The serious injury involving a motorcycle was a single vehicle crash (nobody else involved) and so my assumption is that the rider lost control. To lose control in a residential area, I would suggest that speed is the issue and the serious injury is likely to have been caused (in my opinion) by the rider parting company with the machine and bouncing off a parked car or getting wrapped around a lamp column. There is a lamp column right at the recorded crash location and such a collision could include broken or fractured limbs, injuries to ribs, internal organs, back or neck or even severe grazing and lacerations if the rider was not wearing leathers - casualty investigation is not for the squeamish I'm afraid and can affect the engineer investigating a site, even if they are just looking at data trying to work out what happened.

The pedestrian casualty (slight) was close to the junction with Leinster Road which is in the photo above.

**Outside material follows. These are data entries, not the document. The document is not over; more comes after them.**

Computed values

With HSE06 on r2SCAN geometries, we obtain for a Ga atom (bonded to 4 O; 3.93 Å from the defect) at interstitial H (charge -1; as a hydroxyl; nearest metals Zn at 2.3 Å, Zn at 2.6 Å, Zn at 2.6 Å, In at 2.7 Å and Ga at 3.0 Å) in amorphous In-Ga-Zn-O (In:Ga:Zn = 5:1:3) (remark: such values missed their lab check; a learned potential made the glass; it may ionize in a larger cell; metals trap two of the electrons, and in HSE06 such forms are almost never as stable as charge +1) a quadrupole coupling C_Q of ⁷¹Ga of 19.3 MHz.

With HSE06 on r2SCAN geometries, we obtain for a Ga atom (with a share of the trapped electrons; neighbours O at 1.85, 1.90 and 1.91 Å; nearest metal Ga at 2.37 Å; 4.1 Å from the defect) at an O vacancy holding one H (charge -1; as H on metal; the missing O was bonded to 1 Ga and 3 Zn; nearest metals Ga at 1.8 Å, Zn at 1.9 Å, Zn at 2.2 Å, Zn at 2.6 Å and Zn at 3.3 Å) in amorphous In-Ga-Zn-O (In:Ga:Zn = 1:3:6) (remark: such values missed their lab check; a learned potential made the glass; metals trap two of the electrons, and in HSE06 such forms are almost never as stable as charge +1) a quadrupole coupling C_Q of ⁷¹Ga of -23.8 MHz and a field-gradient asymmetry η of 0.50.

Calculations on a Ga atom (neighbours O at 1.85, 1.86 and 1.88 Å; H at 1.70 Å; nearest metal Ga at 3.14 Å; 1.7 Å from the defect) at an O vacancy holding one H (charge +1; as H on metal; the missing O was bonded to 2 Ga and 1 Zn; nearest metals Ga at 1.8 Å, Ga at 2.1 Å, Ga at 3.2 Å, Zn at 3.4 Å and Zn at 3.4 Å) in amorphous In-Ga-Zn-O (In:Ga:Zn = 1:1:2) with LAK on r2SCAN geometries (remark: such values missed their lab check; a learned potential made the glass; includes a lasting rearrangement of the glass) yield a quadrupole coupling C_Q of ⁷¹Ga of 16.3 MHz and a field-gradient asymmetry η of 0.65.

Calculations on a Ga atom (bonded to 4 O; 3.59 Å from the defect) at interstitial H (charge -1; as H on metal; nearest metals In at 2.0 Å, In at 2.0 Å, Zn at 2.4 Å, Zn at 2.9 Å and In at 3.1 Å) in low-density amorphous InGaZnO4 (5.53 g/cm³) with DFT (r2SCAN) (remark: such values missed their lab check; a learned potential made the glass; usually not the lowest form at this charge) yield a quadrupole coupling C_Q of ⁷¹Ga of 12.4 MHz and a field-gradient asymmetry η of 0.55.

With DFT (r2SCAN), we obtain for a Ga atom (bonded to 4 O; to 5 O without the defect; 3.21 Å from the defect) at interstitial H (charge +1; as a hydroxyl; nearest metals Zn at 2.4 Å, Ga at 2.4 Å, In at 2.4 Å, Ga at 2.8 Å and In at 2.8 Å) in amorphous In-Ga-Zn-O (In:Ga:Zn = 1:2:1) (remark: such values missed their lab check; a learned potential made the glass) a quadrupole coupling C_Q of ⁷¹Ga of 24.9 MHz and a field-gradient asymmetry η of 0.76.

Calculations on a Ga atom (with a share of the trapped electrons; neighbours O at 1.86, 1.89 and 1.94 Å; nearest metal In at 2.71 Å; 1.7 Å from the defect) at an O vacancy (charge 0; the missing O was bonded to 3 In and 1 Ga; nearest metals In at 1.7 Å, Ga at 1.7 Å, In at 2.6 Å, In at 2.8 Å and In at 3.5 Å) in amorphous In-Ga-Zn-O (In:Ga:Zn = 3:1:1) with DFT (r2SCAN) (remark: such values missed their lab check; a learned potential made the glass) yield a quadrupole coupling C_Q of ⁷¹Ga of 15.1 MHz and a field-gradient asymmetry η of 0.59.

With DFT (r2SCAN), we obtain for a Ga atom (bonded to 5 O; to 4 O without the defect; 3.38 Å from the defect) at an O vacancy holding one H (charge -1; as H on metal; the missing O was bonded to 2 In and 2 Zn; nearest metals Zn at 1.5 Å, Zn at 2.1 Å, In at 2.5 Å, In at 2.5 Å and In at 2.9 Å) in amorphous In-Ga-Zn-O (In:Ga:Zn = 2:1:1) (remark: such values missed their lab check; a learned potential made the glass; it may ionize in a larger cell; metals trap two of the electrons, and in HSE06 such forms are almost never as stable as charge +1; includes a lasting rearrangement of the glass; the sign means little, as η is near 1) a quadrupole coupling C_Q of ⁷¹Ga of -16.4 MHz and a field-gradient asymmetry η of 0.95.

Actually, the location is just in Leinster Road and it may be an issue of someone trying to cross a wide junction with traffic turning in at speed (all assumption). For a description of what 'slight' and 'serious' injuries mean, you can download a fact sheet from the DfT. This is all cold definition and so remember we are dealing with people here.

Parking near schools creates uncomfortable and subjectively
unsafe conditions for those who want to walk or cycle with their kids
to school. Pelican crossings can help pedestrians get priority over
traffic in busy locations, but only when the green man gives
permission!
In the wider context of funding being provided for a casualty-reduction scheme, it is very unlikely that Markham's Chase with a casualty rate of just over 1 per year would ever be funded - there will be areas in Basildon with a more serious casualty problem to be addressed. 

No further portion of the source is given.